By the early 1860s, thanks to the publication of On the Origin of Species, there was increased interest in evolution, especially the topic of human origins. Now the concept of “change over time” was no longer alien, and in the newly minted Age of Industry, the idea of the survival of the fittest was not only palatable, it was profitable. By 1864, the rickets/head injury hypothesis had been overshadowed by the discovery of new specimens with identical differences in skeletal structure. Neanderthal Man became the first prehistoric human to be given its own name, a moniker derived from the Neander River Valley, where the presumed first fossils had been uncovered.11

Thrust into the scientific and public eye, Neanderthal Man became a Victorian era sensation. Scientists like Darwin’s contemporary and friend Thomas Huxley believed these particular remains were important because they established a fossil record for humans that supported Darwin’s newly published theory.

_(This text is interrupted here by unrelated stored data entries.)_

Relaxed structures: In0.0625Al0.875Ga0.0625Sb/Al0.0625Ga0.9375Sb on GaSb(001)

Each layer is strained to the substrate's lattice, and an alloy is one quasirandom cell.

Bulk In0.0625Al0.875Ga0.0625Sb, strained in its (001) plane (14 Al, 1 Ga, 1 In and 16 Sb atoms), relaxed in r2SCAN+rVV10:
32
Lattice="8.6394 0 0 0 8.6394 0 0 0 12.5124" pbc="T T T"
Al 0.002 4.323 0.783
Al 4.319 4.323 0.785
Al 0.002 8.636 0.786
Al 4.318 8.637 0.787
Sb 6.479 0.001 2.345
Sb 2.171 4.321 2.333
Sb 6.47 4.32 2.326
Sb 2.16 8.629 2.353
Al 2.176 2.168 3.893
Al 6.463 2.171 3.89
Ga 2.179 6.462 3.887
Al 6.465 6.469 3.887
Sb -0.001 2.244 5.4
Sb 0.009 6.399 5.392
Sb 4.32 2.159 5.477
Sb 4.314 6.479 5.467
Al 0.003 4.323 7.035
Al 4.317 4.322 7.035
In 0.002 8.638 7.035
Al 4.316 8.637 7.034
Sb 2.16 4.321 8.601
Sb 6.48 4.323 8.597
Sb 2.242 0.001 8.678
Sb 6.396 0 8.673
Al 2.17 2.178 10.188
Al 6.468 2.178 10.187
Al 2.17 6.464 10.187
Al 6.468 6.464 10.186
Sb 0.001 2.16 11.735
Sb -0.001 6.48 11.732
Sb 4.319 6.47 11.75
Sb 4.317 2.17 11.754

A superlattice of the two layers (23 Al, 24 Ga, 1 In and 48 Sb atoms), relaxed in r2SCAN:
96
Lattice="8.6394 0 0 0 8.6394 0 0 0 37.1172" pbc="T T T"
Al 0.002 4.322 0.801
Al 4.319 4.323 0.771
Al 0.002 8.635 0.811
Al 4.317 8.636 0.804
Sb 2.179 4.32 2.337
Sb 6.462 4.319 2.33
Sb 6.477 0 2.362
Sb 2.163 8.629 2.371
Al 2.18 2.17 3.905
Al 6.46 2.174 3.901
Ga 2.183 6.459 3.899
Al 6.462 6.465 3.897
Sb 0 2.246 5.408
Sb 0.009 6.396 5.401
Sb 4.32 2.16 5.49
Sb 4.316 6.477 5.481
Al 0.003 4.323 7.046
Al 4.317 4.321 7.048
In 0.002 8.638 7.045
Al 4.316 8.637 7.047
Sb 2.16 4.32 8.611
Sb 6.48 4.322 8.608
Sb 2.243 0.001 8.691
Sb 6.395 -0.001 8.687
Al 2.173 2.18 10.2
Al 6.466 2.179 10.199
Al 2.173 6.462 10.199
Al 6.466 6.462 10.198
Sb 0.001 2.163 11.741
Sb 0 6.478 11.738
Sb 4.318 2.177 11.771
Sb 4.32 6.463 11.767
Al 0.002 4.323 13.304
Al 4.318 4.323 13.331
Al 0.002 8.637 13.298
Al 4.318 8.637 13.305
Sb 6.482 0.001 14.855
Sb 2.155 4.323 14.871
Sb 6.485 4.319 14.864
Sb 2.158 8.631 14.864
Al 2.159 2.158 16.417
Al 6.48 2.16 16.414
Ga 2.163 6.475 16.415
Al 6.482 6.48 16.41
Sb 0 2.164 17.964
Sb 4.32 2.158 17.967
Sb 0.009 6.476 17.955
Sb 4.315 6.481 17.959
Ga 0.003 4.323 19.498
Ga 4.317 4.322 19.498
Al 0.003 8.638 19.5
Ga 4.316 8.637 19.503
Sb 2.167 0 21.044
Sb 2.16 4.32 21.034
Sb 6.479 4.323 21.029
Sb 6.472 8.636 21.038
Ga 2.163 2.163 22.57
Ga 6.476 2.162 22.565
Ga 2.163 6.478 22.57
Ga 6.476 6.477 22.57
Sb 4.32 2.162 24.101
Sb 8.638 2.16 24.098
Sb 0 6.48 24.1
Sb 4.32 6.478 24.103
Ga 0 0 25.633
Ga 4.32 0 25.633
Ga -0.001 4.319 25.632
Ga 4.32 4.32 25.631
Sb 2.16 0 27.167
Sb 6.479 0 27.167
Sb 2.163 4.32 27.161
Sb 6.476 4.32 27.162
Ga 2.163 2.164 28.695
Ga 6.475 2.164 28.695
Ga 2.163 6.476 28.696
Ga 6.475 6.476 28.696
Sb -0.001 2.17 30.221
Sb 4.319 2.161 30.234
Sb -0.001 6.47 30.221
Sb 4.32 6.479 30.235
Al -0.001 0.001 31.756
Ga 4.32 0.001 31.77
Ga -0.001 4.32 31.764
Ga 4.32 4.319 31.77
Sb 2.163 0.001 33.298
Sb 6.476 0.001 33.3
Sb 2.158 4.32 33.298
Sb 6.481 4.318 33.3
Ga 2.16 2.159 34.829
Ga 6.48 2.158 34.834
Ga 2.159 6.481 34.827
Ga 6.48 6.481 34.828
Sb 0.004 2.157 36.372
Sb 4.316 2.153 36.362
Sb 0 6.482 36.366
Sb 4.319 6.486 36.356

Relaxed structures: I4/m Ti5Te4(110) on Fm-3m Cu(110)

3 cells of Ti5Te4(110) on 9 of Cu(110), with [1-11] along [1-10]; the film is strained by +2.8% and −2.0% in the plane and −0.1% along its normal. The learned potential PET-MAD placed the film on the substrate, for up to three pairs of terminations. DFT then relaxed up to 6 Å on each side of the interface, with the rest of the substrate held and the rest of the film rigid, and the same atoms of each slab alone.

The interface (90 Cu, 24 Te and 30 Ti atoms), relaxed in r2SCAN+rVV10:
144
Lattice="-7.5718 0 0 -2.5239 -10.7081 0 0 0 38.4" pbc="T T F"
Cu -8.83 -8.925 6.715
Cu -6.306 -8.925 6.715
Cu -3.782 -8.925 6.715
Cu -8.83 -5.356 6.715
Cu -6.306 -5.356 6.715
Cu -3.782 -5.356 6.715
Cu -6.306 -1.787 6.715
Cu -3.782 -1.787 6.715
Cu -1.258 -1.787 6.715
Cu -7.568 -7.141 7.85
Cu -5.044 -7.141 7.85
Cu -2.52 -7.141 7.85
Cu -7.568 -3.571 7.85
Cu -5.044 -3.571 7.85
Cu -2.52 -3.571 7.85
Cu -7.568 -0.002 7.85
Cu -5.044 -0.002 7.85
Cu -2.52 -0.002 7.85
Cu -8.829 -8.923 9.148
Cu -6.305 -8.923 9.148
Cu -3.781 -8.923 9.148
Cu -8.829 -5.354 9.148
Cu -6.305 -5.354 9.148
Cu -3.781 -5.354 9.148
Cu -6.305 -1.784 9.148
Cu -3.781 -1.784 9.148
Cu -1.257 -1.784 9.148
Cu -7.57 -7.139 10.383
Cu -5.046 -7.139 10.383
Cu -2.523 -7.139 10.383
Cu -7.57 -3.57 10.383
Cu -5.046 -3.57 10.383
Cu -2.523 -3.57 10.383
Cu -7.57 0 10.383
Cu -5.046 0 10.383
Cu -2.523 0 10.383
Cu -8.834 -8.924 11.621
Cu -6.31 -8.924 11.621
Cu -3.786 -8.924 11.621
Cu -6.31 -5.354 11.621
Cu -3.786 -5.354 11.621
Cu -1.262 -5.354 11.621
Cu -6.31 -1.785 11.621
Cu -3.786 -1.785 11.621
Cu -1.262 -1.785 11.621
Cu -7.571 -10.703 12.895
Cu -5.056 -10.703 12.897
Cu -7.568 -7.139 12.885
Cu -5.049 -7.136 12.903
Cu -2.525 -7.138 12.871
Cu -7.57 -3.573 12.873
Cu -5.047 -3.567 12.897
Cu -2.529 -3.567 12.886
Cu 0 -0.001 12.864
Cu -8.825 -8.92 14.125
Cu -3.797 -8.919 14.118
Cu -8.832 -5.352 14.115
Cu -3.793 -5.354 14.138
Cu -6.303 -1.781 14.133
Cu -1.273 -1.78 14.108
Cu -6.311 -8.913 14.17
Cu -6.304 -5.351 14.154
Cu -3.796 -1.781 14.151
Cu -10.091 -10.699 15.325
Cu -2.522 -7.14 15.343
Cu -7.567 -10.703 15.421
Cu -5.073 -10.702 15.421
Cu -7.569 -7.121 15.393
Cu -7.569 -3.551 15.35
Cu -5.05 -3.576 15.429
Cu -2.534 -3.567 15.384
Cu -5.06 -7.132 15.451
Cu -3.824 -8.932 16.627
Cu -1.277 -5.316 16.616
Cu -1.259 -1.756 16.598
Cu -8.8 -8.912 16.66
Cu -6.334 -5.329 16.73
Cu -3.826 -5.341 16.68
Cu -6.246 -1.791 16.681
Cu -3.775 -1.802 16.702
Cu -6.334 -8.907 16.76
Cu -2.628 -7.167 17.708
Cu -7.492 -0.027 17.695
Cu -2.528 -3.554 17.82
Cu -7.538 -3.511 17.772
Cu -5.011 -10.694 17.892
Cu -7.655 -7.078 17.855
Cu -4.979 -0.035 17.93
Cu -5.158 -7.093 17.963
Cu -5.056 -3.582 17.984
Ti -7.818 -8.828 19.849
Ti -6.911 -5.215 19.787
Ti -6.163 -1.674 19.793
Te -1.821 -6.482 19.941
Te -1.089 -2.931 19.937
Te -2.783 -10.061 20
Te -3.8 -0.358 20.527
Te -5.437 -7.479 20.586
Te -4.614 -3.905 20.582
Ti -3.014 -8.097 21.825
Ti -2.194 -4.557 21.821
Ti -1.397 -0.995 21.824
Ti -8.667 -10.487 22.197
Ti -7.817 -6.924 22.206
Ti -6.995 -3.348 22.189
Ti -6.016 -9.27 22.624
Ti -5.146 -5.677 22.641
Ti -4.32 -2.095 22.628
Te -3.521 -9.892 23.826
Te -2.676 -6.32 23.849
Te -1.842 -2.758 23.842
Ti -8.708 -8.583 24.399
Ti -7.867 -5.013 24.399
Ti -7.025 -1.444 24.399
Te -6.269 -7.295 24.61
Te -5.428 -3.725 24.61
Te -4.586 -0.156 24.61
Te -2.245 -8.316 26.931
Te -1.404 -4.746 26.931
Te -0.563 -1.177 26.931
Ti -8.221 -10.595 27.146
Ti -7.38 -7.025 27.146
Ti -6.538 -3.456 27.146
Te -5.811 -9.292 27.751
Te -4.97 -5.723 27.751
Te -4.128 -2.153 27.751
Ti -3.352 -9.936 28.899
Ti -2.51 -6.367 28.899
Ti -1.669 -2.798 28.899
Ti -8.21 -8.706 29.28
Ti -7.369 -5.137 29.28
Ti -6.528 -1.567 29.28
Ti -5.516 -7.477 29.824
Ti -4.675 -3.908 29.824
Ti -3.834 -0.338 29.824
Te -3.076 -8.12 30.99
Te -2.234 -4.551 30.99
Te -1.393 -0.981 30.99
Ti -9.067 -10.388 31.22
Ti -8.226 -6.818 31.22
Ti -7.385 -3.249 31.22
Te -6.699 -9.076 31.773
Te -5.858 -5.506 31.773
Te -5.016 -1.937 31.773

The strained slab of I4/m Ti5Te4(110) alone (24 Te and 30 Ti atoms), relaxed in r2SCAN+rVV10:
54
Lattice="-7.5718 0 0 -2.5239 -10.7081 0 0 0 25.6" pbc="T T F"
Te -2.644 -10.098 6.816
Te -1.803 -6.528 6.816
Te -0.962 -2.959 6.816
Ti -7.854 -8.777 7.382
Ti -7.013 -5.208 7.382
Ti -6.171 -1.639 7.381
Te -5.449 -7.471 7.583
Te -4.608 -3.902 7.583
Te -3.767 -0.333 7.583
Ti -3.047 -8.113 8.755
Ti -2.206 -4.543 8.755
Ti -1.365 -0.974 8.755
Ti -8.695 -10.459 9.292
Ti -7.853 -6.889 9.292
Ti -7.012 -3.32 9.292
Ti -5.966 -9.234 9.668
Ti -5.124 -5.664 9.668
Ti -4.283 -2.095 9.668
Te -3.523 -9.879 10.812
Te -2.682 -6.309 10.812
Te -1.841 -2.74 10.812
Ti -8.7 -8.569 11.429
Ti -7.859 -4.999 11.429
Ti -7.017 -1.43 11.429
Te -6.261 -7.281 11.639
Te -5.42 -3.711 11.639
Te -4.578 -0.142 11.639
Te -2.237 -8.302 13.961
Te -1.396 -4.732 13.961
Te -0.555 -1.163 13.961
Ti -8.213 -10.58 14.176
Ti -7.372 -7.011 14.176
Ti -6.531 -3.442 14.176
Te -5.803 -9.278 14.78
Te -4.962 -5.709 14.78
Te -4.12 -2.139 14.78
Ti -3.344 -9.922 15.929
Ti -2.503 -6.353 15.929
Ti -1.661 -2.784 15.929
Ti -8.202 -8.692 16.31
Ti -7.361 -5.123 16.31
Ti -6.52 -1.553 16.31
Ti -5.508 -7.463 16.854
Ti -4.667 -3.894 16.854
Ti -3.826 -0.324 16.854
Te -3.068 -8.106 18.019
Te -2.226 -4.536 18.019
Te -1.385 -0.967 18.019
Ti -9.059 -10.374 18.25
Ti -8.218 -6.804 18.25
Ti -7.377 -3.235 18.25
Te -6.691 -9.062 18.803
Te -5.85 -5.492 18.803
Te -5.008 -1.923 18.803

O 4.419 10.862 -5.765
O 10.318 10.918 -5.724
O 7.729 14.395 -5.709
O 1.515 7.279 -5.617
Si 0.741 8.715 -5.571
Y 2.339 5.189 -5.379
Si 6.692 8.671 -5.373
Si 5.348 12.138 -5.405
Si 11.356 12.129 -5.392
O 1.777 9.972 -5.328
Y 8.377 12.196 -5.347
Y 9.696 15.675 -5.309
O 4.332 6.45 -5.096
O 7.65 9.956 -5.056
O 10.438 13.432 -5.043
O 11.788 15.679 -4.193
O 0.317 5.056 -4.083
O 5.744 8.558 -4.066
O 6.332 12.104 -4.088
Y 5.148 6.765 -2.751
Y 0.817 3.229 -2.692
Se 3.484 4.29 -2.748
Se 8.646 7.834 -2.71
Y 0.816 10.174 -2.712
Y 6.765 10.207 -2.726
Se 3.48 11.232 -2.667
Se 9.462 11.318 -2.706
Y 5.148 13.705 -2.663
Y 11.346 13.708 -2.73
Se 8.642 14.776 -2.698
Se 2.464 7.737 -2.642
O 0.313 5.071 -1.295
O 6.334 5.162 -1.326
O 5.692 8.584 -1.318
O 0.316 11.997 -1.327
O 6.308 12.096 -1.312
O 5.74 15.502 -1.344
O 11.705 15.582 -1.298
O 11.788 8.735 -1.21
O 10.438 6.488 -0.367
O 7.645 9.953 -0.384
O 10.416 13.43 -0.356
O 7.65 16.899 -0.355
O 4.362 6.456 -0.336
O 1.688 9.91 -0.314
O 4.335 13.389 -0.321
O 1.78 3.035 -0.102
Y 2.389 5.246 -0.138
Y 8.378 5.254 -0.066
Y 9.701 8.729 -0.095
Y 8.353 12.215 -0.116
Si 5.35 5.196 -0.01
Si 0.678 8.68 0.012
Y 3.664 8.672 -0.016
Si 6.703 8.671 -0.028
Y 2.339 12.132 -0.026
Si 5.333 12.148 0.008
Si 11.333 12.134 -0.001
Si 6.693 15.614 -0.039
Y 9.669 15.652 -0.03
Si 11.357 19.072 -0.018
Si 0.753 1.77 0.164
O 1.522 14.216 0.189
O 4.422 3.92 0.349
O 7.73 7.451 0.298
O 10.258 10.944 0.324
O 7.714 14.383 0.3
O 10.318 17.86 0.313
O 1.605 7.397 0.388
O 4.383 10.879 0.374
Y 3.584 15.461 0.562
O 0.275 5.193 1.324
O 6.373 5.342 1.268
O 5.697 8.694 1.271
O 0.332 12.12 1.281
O 6.358 12.246 1.283
O 5.768 15.651 1.312
O 11.686 15.729 1.297
O 11.629 8.858 1.357
Y 1.82 3.298 2.673
Se 3.294 5.786 2.689
Y 0.733 7.107 2.693
Y 6.859 7.14 2.691
Se 2.664 9.434 2.691

O 9.74 3.754 4.589
O 12.986 3.759 4.578
O -1.63 6.581 4.579
O 1.63 6.578 4.588
O 4.877 6.564 4.595
O 8.122 6.567 4.595
O 11.367 6.572 4.589
O -3.252 9.386 4.595
O -0.002 9.385 4.587
O 3.248 9.381 4.593
O 6.502 9.378 4.595
O 9.75 9.38 4.595
O -4.867 12.187 4.635
O -1.625 12.194 4.601
O 1.619 12.193 4.587
O 4.866 12.183 4.588
O 8.133 12.188 4.625
Zn -0.001 1.877 5.119
Zn 6.512 1.884 5.239
Zn 9.749 1.878 5.211
Zn 12.991 1.878 5.185
Zn -1.63 4.695 5.185
Zn 1.615 4.702 5.208
Zn 4.883 4.695 5.23
Zn 8.125 4.692 5.22
Zn 11.371 4.691 5.205
Zn -3.251 7.503 5.21
Zn -0.003 7.505 5.203
Zn 3.25 7.507 5.215
Zn 6.499 7.504 5.221
Zn 9.747 7.501 5.22
Zn -4.874 10.302 5.239
Zn -1.622 10.314 5.221
Zn 1.623 10.319 5.213
Zn 4.872 10.316 5.215
Zn 8.123 10.307 5.23
Zn -3.238 13.126 5.25
Zn 0.005 13.132 5.221
Zn 3.247 13.134 5.203
Zn 6.484 13.134 5.208
Zn 3.252 1.874 5.261
Zn -6.496 13.13 5.261
O 0.009 1.871 7.168
O 6.504 1.879 7.221
O 9.742 1.879 7.197
O 12.982 1.882 7.178
O -1.637 4.7 7.178
O 1.634 4.702 7.197
O 4.884 4.694 7.212
O 8.122 4.691 7.205
O 11.363 4.696 7.191
O -3.255 7.508 7.197
O -0.002 7.509 7.19
O 3.253 7.507 7.2
O 6.5 7.503 7.206
O 9.746 7.505 7.205
O -4.874 10.312 7.22
O -1.626 10.318 7.207
O 1.623 10.319 7.2
O 4.873 10.313 7.2
O 8.125 10.307 7.212
O -3.243 13.128 7.23
O 0 13.133 7.207
O 3.244 13.131 7.19
O 6.493 13.118 7.197
O 3.254 1.874 7.253
O -6.495 13.129 7.253
Zn 1.608 0.947 7.838
Zn 4.889 0.935 7.838
Zn 8.133 0.936 7.835
Zn 11.372 0.938 7.811
Zn 14.615 0.942 7.759
Zn -0.008 3.756 7.759
Zn 3.25 3.771 7.818
Zn 6.504 3.756 7.84
Zn 9.75 3.752 7.825
Zn 12.993 3.755 7.801
Zn -1.625 6.567 7.811
Zn 1.621 6.576 7.817
Zn 4.872 6.573 7.83
Zn 8.124 6.565 7.83
Zn 11.374 6.564 7.824
Zn -3.244 9.373 7.835
Zn 0.002 9.377 7.826
Zn 3.247 9.382 7.825
Zn 6.492 9.378 7.83
Zn 9.747 9.373 7.84
Zn -4.864 12.183 7.838
Zn -1.612 12.187 7.839
Zn 1.628 12.193 7.826
Zn 4.864 12.193 7.817
Zn 8.107 12.185 7.819
O 4.892 0.932 9.83
O 8.128 0.936 9.821
O 11.364 0.933 9.794
O 14.599 0.932 9.752
O -0.006 3.775 9.752
O 3.256 3.769 9.808
O 6.5 3.753 9.826
O 9.747 3.752 9.81
O 12.992 3.755 9.783
O -1.625 6.576 9.794
O 1.622 6.576 9.8
O 4.873 6.572 9.815
O 8.124 6.566 9.817
O 11.372 6.567 9.81
O -3.245 9.377 9.821
O 0.002 9.38 9.811
O 3.247 9.381 9.809
O 6.493 9.378 9.815
O 9.748 9.379 9.826
O -4.86 12.182 9.83
O -1.618 12.19 9.825
O 1.625 12.193 9.811
O 4.864 12.191 9.8
O 8.112 12.18 9.808
O 1.621 0.94 9.879
Zn -0.075 1.919 10.345
Zn 3.291 1.907 10.379
Zn 6.519 1.881 10.448
Zn 9.759 1.877 10.438
Zn 12.987 1.88 10.412
Zn -1.633 4.697 10.412
Zn 1.608 4.699 10.413
Zn 4.88 4.704 10.441
Zn 8.131 4.691 10.443
Zn 11.378 4.687 10.433
Zn -3.245 7.494 10.438
Zn -0.003 7.501 10.438
Zn 3.241 7.507 10.437
Zn 6.499 7.504 10.436
Zn 9.751 7.497 10.443
Zn -4.868 10.298 10.448
Zn -1.617 10.311 10.443
Zn 1.625 10.318 10.438
Zn 4.867 10.323 10.437
Zn 8.115 10.306 10.441
Zn -6.505 13.081 10.379
Zn -3.235 13.124 10.445
Zn 0.01 13.129 10.443
Zn 3.25 13.136 10.439
Zn 6.482 13.142 10.413
O -0.04 1.899 12.345
O 3.253 1.88 12.423
O 6.499 1.875 12.438
O 9.752 1.877 12.42
O 12.99 1.887 12.38
O -1.638 4.69 12.38
O 1.629 4.687 12.383
O 4.876 4.69 12.429
O 8.122 4.689 12.429
O 11.369 4.692 12.416
O -3.249 7.5 12.42
O -0.003 7.498 12.421
O 3.243 7.504 12.419
O 6.501 7.503 12.421
O 9.748 7.505 12.429
O -4.874 10.318 12.438
O -1.623 10.318 12.428
O 1.622 10.32 12.422
O 4.871 10.323 12.419
O 8.124 10.316 12.429
O -6.501 13.126 12.423
O -3.25 13.133 12.437
O 0 13.13 12.428
O 3.253 13.138 12.421
O 6.503 13.13 12.383
Zn 1.584 0.961 12.529
Zn 4.883 0.935 13.037
Zn 8.141 0.936 13.043
Zn 13.006 3.747 13.043
Zn 3.231 3.78 13.029
Zn 9.756 3.75 13.048
Zn 4.867 6.577 13.036
Zn 8.124 6.566 13.048
Zn 11.378 6.56 13.048
Zn -3.239 9.365 13.043
Zn 0.005 9.369 13.049
Zn 3.247 9.381 13.045
Zn 6.485 9.38 13.036
Zn -4.867 12.188 13.037
Zn 1.637 12.195 13.049
Zn 8.09 12.196 13.029
Zn 11.396 0.948 13.057
Zn 14.613 0.949 13.086
Zn -0.015 3.754 13.086
Zn 6.501 3.757 13.051
Zn -1.622 6.541 13.057
Zn 1.616 6.55 13.054
Zn 9.745 9.375 13.051
Zn -1.614 12.188 13.054
Zn 4.884 12.209 13.054
O 14.495 0.843 14.967
O 4.87 0.933 15.037
O 8.13 0.929 15.03
O 11.354 0.945 15.032
O 6.487 3.748 15.044
O 3.267 3.781 15.022
O 9.737 3.757 15.033
O 12.983 3.76 15.023
O 0.019 3.909 14.967
O -1.64 6.578 15.032
O 1.648 6.59 15.032
O 4.878 6.588 15.025
O 8.12 6.568 15.035
O 11.363 6.573 15.033
O -3.239 9.379 15.03
O 0.002 9.379 15.033
O 3.245 9.383 15.029
O 6.481 9.366 15.025
O 9.746 9.392 15.044
O -4.872 12.2 15.037
O -1.632 12.198 15.042
O 1.626 12.193 15.033
O 4.865 12.162 15.032
O 8.107 12.165 15.022
Zn 13.056 1.873 15.644
Zn -1.592 4.64 15.644
Zn -0.003 7.482 15.642
Zn 3.266 13.145 15.642
Zn 9.764 1.881 15.658
Zn 8.127 4.693 15.661
Zn 11.379 4.686 15.653
Zn -3.246 7.488 15.658
Zn 9.748 7.499 15.661
Zn -1.612 10.311 15.659
Zn 1.625 10.318 15.655
Zn 0.013 13.124 15.659
Sc -0.014 5.658 0.002
Sc -3.256 11.257 -0.009
Sc 0.017 11.312 -0.033
Sc -1.481 8.548 0.11
N -0.004 3.791 1.225
N -1.657 6.608 1.199
N 1.635 6.603 1.236
N -3.254 9.366 1.198
N 0.015 9.417 1.247
N -4.87 12.211 1.22
N -1.637 12.212 1.219
N -3.255 15.049 1.238
N 1.633 12.246 1.278
N -6.538 15.036 1.302
N 0.025 15.042 1.289
In -0.093 13.112 2.516
In -1.619 4.714 2.62
In 1.637 4.715 2.592
In -3.256 7.518 2.592
In 0.016 7.511 2.618
In -4.869 10.345 2.618
In -1.638 10.349 2.622
In 1.63 10.35 2.623
In -3.257 13.166 2.595
In -4.886 15.99 2.602
In -1.63 15.982 2.608
N -3.258 5.63 3.972
N 0 5.631 3.958
N 3.26 5.63 3.971
N -4.895 8.464 3.971
N -1.626 8.466 3.967
N 1.636 8.461 3.976
N -3.257 11.29 3.951
N 0.038 11.337 3.953
N -4.924 14.113 3.968
N -1.585 14.111 3.966
N -3.255 16.926 3.973
Sc -4.874 6.597 5.201
Sc -1.614 6.572 5.193
Sc 1.611 6.572 5.195
Sc -3.245 9.441 5.198
Sc -0.019 9.355 5.218
Sc 3.273 9.376 5.196
Sc -1.611 12.237 5.223
Sc -3.257 15.043 5.202
Sc -1.646 17.893 5.188
Sc 1.627 12.056 5.331
Sc -0.142 15.131 5.33
N 0.03 13.188 6.425
N 1.639 10.34 6.472
N -1.625 10.353 6.455
N -1.636 16.002 6.464
In -0.014 11.282 7.833
In -1.64 14.093 7.84

One N vacancy (In15N29Sc15, charge -3), loosely relaxed in r2SCAN:
59
Lattice="4.8875 6.5842 5.2182 -3.2583 7.5248 -5.2182 -4.8875 6.5842 5.2182" pbc="T T T"
In -1.737 6.665 -2.453
In -3.256 9.28 -2.462
N -1.575 4.559 -1.208
N -4.997 10.474 -1.218
N -1.521 10.472 -1.219
Sc -1.598 8.482 -0.102
Sc -1.607 2.782 0.02
Sc 0.004 5.637 -0.037
Sc -6.528 11.311 0.034
Sc -3.263 11.293 -0.029
Sc 0.014 11.313 0.045
Sc -8.138 14.102 0.004
Sc -4.911 14.105 0.003
Sc -1.601 14.101 0.018
N -0.038 15.045 1.146
N -6.469 15.084 1.101
N -1.653 6.59 1.184
N -3.263 9.383 1.188
N -0.01 9.406 1.242
N 1.635 12.247 1.187
N -3.264 15.049 1.244
N 0.009 3.733 1.27
N 1.642 6.566 1.264
N -1.63 12.241 1.277
N -4.897 12.251 1.281
In -1.63 4.691 2.594
In 1.634 4.694 2.601
In -3.259 7.515 2.568
In -0.003 7.513 2.601
In -1.626 10.342 2.585
In 1.634 10.349 2.614
In -4.887 10.351 2.593
In -3.251 13.179 2.599
In -4.89 15.99 2.604
In -1.627 15.988 2.611
In 0.135 13.255 2.788
N -0.008 5.63 3.943
N -3.26 5.651 3.921
N -1.632 8.44 3.923
N 1.617 8.438 3.946
N -4.867 8.458 3.926
N -3.248 11.281 3.95
N 3.263 5.658 3.951
N -0.038 11.134 3.986
N -4.738 14.111 4.025
N -1.746 14.145 4.001
N -3.262 16.94 3.959
Sc -3.265 9.372 5.209
Sc 0.003 9.381 5.208
Sc -1.615 12.234 5.185
Sc 1.639 12.157 5.166
Sc -3.263 15.074 5.231
Sc -0.044 15.081 5.155
N 1.622 10.335 6.444
N 0.015 13.173 6.414
N -1.618 10.357 6.452
N -1.625 15.999 6.474
In -0.002 11.281 7.831
In -1.626 14.103 7.827

One N vacancy (In15N29Sc15, charge +1), loosely relaxed in r2SCAN:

With none of his friend’s famous restraint, Huxley announced that Homo sapiens had descended with modification from apelike ancestors, and the Neanderthals were just the proof he needed.

Huxley’s rationale was that, although Neanderthals shared many characteristics with modern humans, they also exhibited primitive traits, thus serving as physical evidence that humans, like other organisms, had evolved gradually and over a vast time frame. Neanderthals, he reasoned, were a part of Darwin’s branching evolutionary tree, with this particular branch leading to modern humans.